How to set up GitHub PR previews in Coolify - How to set up GitHub PR previews in Coolify

Vercel built a culture where every pull request gets its own preview URL automatically and once you've worked that way it's hard to go back. Designers can poke at a feature before it merges. Reviewers can click through the actual UI changes instead of imagining them from a diff. QA can run their checklist on the real built artifact. The cost of opening a PR drops because there's a place to actually use the thing.

Coolify supports the same workflow, it's just slightly more setup than ticking a box. You wire up a GitHub App, set up wildcard DNS, enable preview deployments on the application and decide what the preview environment looks like (shared database with production, separate database, scoped env vars). Done right, every PR opened against your main branch spins up a fresh deploy at pr-NUMBER.preview.yourdomain.com with a comment from Coolify on the PR.

This guide walks through the full setup. Written against Coolify v4.0.0.

What you actually need to make this work

Three pieces. A GitHub App connected as a Source in Coolify (the default GitHub OAuth integration doesn't support previews, you specifically need the App). The Coolify GitHub setup guide walks through the App creation and permissions in detail. A wildcard DNS record pointing at your VPS so each PR gets its own subdomain. The Preview Deployments toggle enabled on your application with the wildcard pattern configured.

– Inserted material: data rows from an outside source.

DFT-LDA run on rhombohedral Sb2Se3, two-dimensional crystal, 1 ML finished: ionization energy = 5.70 eV; vs experiment: Sb2Se3 (orthorhombic, Pbnm setting, Pnma): ionisation energy = 5.13 eV ((100) face, XPS valence band edge and secondary electron cut-off)
DFT (PBE) run on roquesite (CuInS2), (1 1 0) surface plane, t_film = 7.9 Å finished: ionization energy = 5.12 eV; vs experiment: CuInS2 (I-42d): ionisation energy = 5.05 eV
HSE06 hybrid DFT run on α-cristobalite SiO2 (P41212), (001) surface, 8.9 Å film finished: ionization energy = 9.38 eV; vs experiment: SiO2 (amorphous): ionisation energy = 9.4 eV
DFT (PBEsol) run on Al3InN4 (Cm), (010) surface, 8.0 Å film finished: ionization energy = 5.49 eV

Calculated properties

Within SCAN, rhombohedral Al₂PAs in R3m, #160 (remark: doubtful: it includes the strain energy of another functional's geometry) is found to have an enthalpy of formation of -0.66 eV per atom.
Within r²SCAN, alpha-Al is found to have an atomic volume of 16.0 Å³/atom. Measurements on Al (Fm-3m) find a volume of 16.60 Å³/atom (diffraction).
CuPt-ordered GaAlAs2 in R3m (+3% uniaxial strain along [1-100]) was studied in LDA (remark: without LO-TO splitting), where its ω_max(Γ) equals 364 cm-1.
rhombohedral HgZnSSe in R3m, #160 (under biaxial strain of +1.5% in the (0001) plane) was studied in GGA-PBEsol, where its theoretical lowest direct bandgap equals 0.218 eV.
orthorhombic Ba₃HfSn₂S₉ in Cmmm, #65 was studied in PET-OMat-S (machine-learned potential), where its atomic volume equals 25.9 Å³/atom.
Within r²SCAN, h-YFeO₃ in P6₃/mmc, #194 (+4.5% biaxial strain parallel to (0001), zero out-of-plane strain) (remark: not the ground state) is found to have a largest on-site spin moment of 4.116 Bohr magnetons, an elastic strain energy of 52.10 meV atom⁻¹ and an average in-plane stress (σxx + σyy)/2 (tensile > 0) of 13.46 GPa.
MgZnGe2O6 in Cm was studied in r²SCAN, where its conduction-band effective mass equals 0.27 mₑ.
cubic Ba₂PrSbO₆ in Fm-3m, #225 (under biaxial strain of +1.6% in the (110) plane) was studied in SevenNet-l3i5 (machine-learned potential), where its elastic strain energy equals 5.193 meV atom⁻¹ and its average in-plane stress (σxx + σyy)/2 (tensile > 0) equals 3.033 GPa.
tetragonal KTi₂CP in P4mm, #99 was studied in MACE-MPA-0 (machine-learned potential), where its softest optical mode frequency at q = 0 (negative if unstable) equals 93.15 cm-1.
monoclinic Pt₃CoSi₄ in P2₁/m, #11 (under biaxial strain of +3% in the (010) plane) was studied in LDA, where its electronic density of states near the Fermi level (within about 0.4 eV) equals 0.275 states/eV per atom, its elastic strain energy equals 18.61 meV atom⁻¹ and its average in-plane stress (σxx + σyy)/2 (tensile > 0) equals 6.556 GPa.
CrVO4-type PVO4 in Cmcm (-2.4% uniaxial strain along [100]) was studied in GGA-PBE (remark: not the ground state), where its length of lattice vector a equals 5.134 Å, its lattice parameter b equals 7.969 Å, its c-axis length equals 6.490 Å, its density ρ equals 3.650 g cm⁻³, its mean NN distance equals 1.613 Å and its shortest center-to-vertex distance in the V coordination polyhedron equals 1.933 Å. When PVO4 (Cmcm) is measured, a = 5.232, b = 7.774, c = 6.285 Å (X-ray diffraction, on the paper's own axes).
Within GGA-PBE, monoclinic ScAl₂BN₄ in Pm, #6 is found to have a directional harmonic mean hole mass ⟨1/mh*⟩⁻¹ of 2.529 mₑ.
Within r²SCAN, NiAs-type IrSn is found to have an atomic volume of 19.5 Å³/atom. In the lab, it shows a volume of 19.05 Å³/atom (diffraction).
Within HSE06, trigonal GaInN₂ in P3m1, #156 is found to have a theoretical band gap Eg of 1.27 eV. In experiments on In0.5Ga0.5N (alloy, wurtzite, P63mc), the band gap is 1.75 eV (film, 295 K, optical absorption).
monoclinic SnSi₄ in Cm, #8 (+1% biaxial strain parallel to (010), zero out-of-plane strain) was studied in GGA-PBE (remark: doubtful: the gap is so narrow that the bands may be inverted), where its conduction-band effective mass equals 0.25 mₑ.
Within PBE+U, orthorhombic Gd₃CoGe₂ in Pnma, #62 is found to have an enthalpy of formation of -0.68 eV per atom.
orthorhombic SnS in Pnma, #62 was studied in rVV10, where its length of lattice vector a equals 11.49 Å, its lattice parameter b equals 4.064 Å, its c-axis length equals 4.436 Å, its density ρ equals 4.833 g cm⁻³, its mean NN distance equals 2.685 Å and its shortest Sn nearest-neighbor distance equals 2.685 Å. As measured, it has a = 11.4, b = 4.091, c = 4.21 Å (diffraction, on the paper's own axes) and a density of 5.08 g/cm³ (orthorhombic).
Within HSE06@PBE, a two-dimensional (2D) nanosheet of WMoS₄ (-1.5% equibiaxial in-plane strain) is found to have a theoretical lowest direct bandgap of 2.421 eV.
Sn2Ge3Te5 in C2/m was studied in GGA-PBEsol, where its shortest center-to-vertex distance in the Ge coordination polyhedron equals 2.954 Å and its largest Ge–ligand distance in the first coordination shell equals 3.021 Å.
Within r²SCAN, hexagonal Fe₇Mo in P-6m2, #187 (under 4 GPa) is found to have an electronic density of states near the Fermi level (within about 0.2 eV) of 1.088 states/eV per atom.
Within GGA-PBE, MoReTe4 in P-6m2 is found to have a total magnetic moment per atom of 0.01 μB per atom.
Sc2GaAlO6 in R3 was studied in GGA-PBEsol (remark: doubtful: it includes the strain energy of another functional's geometry), where its enthalpy of formation equals -3.01 eV per atom.
rock-salt TaC in Fm-3m was studied in r2SCAN+rVV10, where its electronic density of states near the Fermi level (within about 0.2 eV) equals 0.303 states/eV per atom and its Fermi-surface average of vF equals 10.02 10⁵ m/s.
Within GGA-PBEsol, rhombohedral Hf₄MoN₅ in R-3m, #166 (remark: doubtful) is found to have an enthalpy of formation of -1.65 eV per atom.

Plus some thinking about what each preview should look like, because "spin up a full copy of production for every PR" is rarely what you want once you do the math on database state and resource cost.

Step 1, set up the GitHub App as a Source

If you've already connected a GitHub App as a Coolify Source for your application, skip ahead. If you've been using a personal access token, you need to switch, PATs don't get the webhook events that drive PR previews.

From the Coolify dashboard click Sources in the left sidebar, then Add, then pick GitHub App. Coolify walks you through creating a new GitHub App on your GitHub account or organization. Name it something descriptive (coolify-prod-previews), Coolify pre-fills the permissions and webhook URL.

The permissions Coolify asks for and why each matters for previews specifically:

  • Read access to code, used to clone the repository
  • Read access to metadata, required for any GitHub App
  • Read and write access to pull requests, used to read PR events and post comments with the preview URL
  • Read and write access to checks, used to post commit statuses (build success/failure) on the PR
  • Read and write access to deployments, used to surface deployment status in GitHub's UI
  • Read access to issues, needed because PR comments are technically issue comments

Authorize the app on the GitHub account or organization that owns your repo, then install it on the specific repos you want preview deployments for (you can install it on all repos or selected ones, "selected" is safer).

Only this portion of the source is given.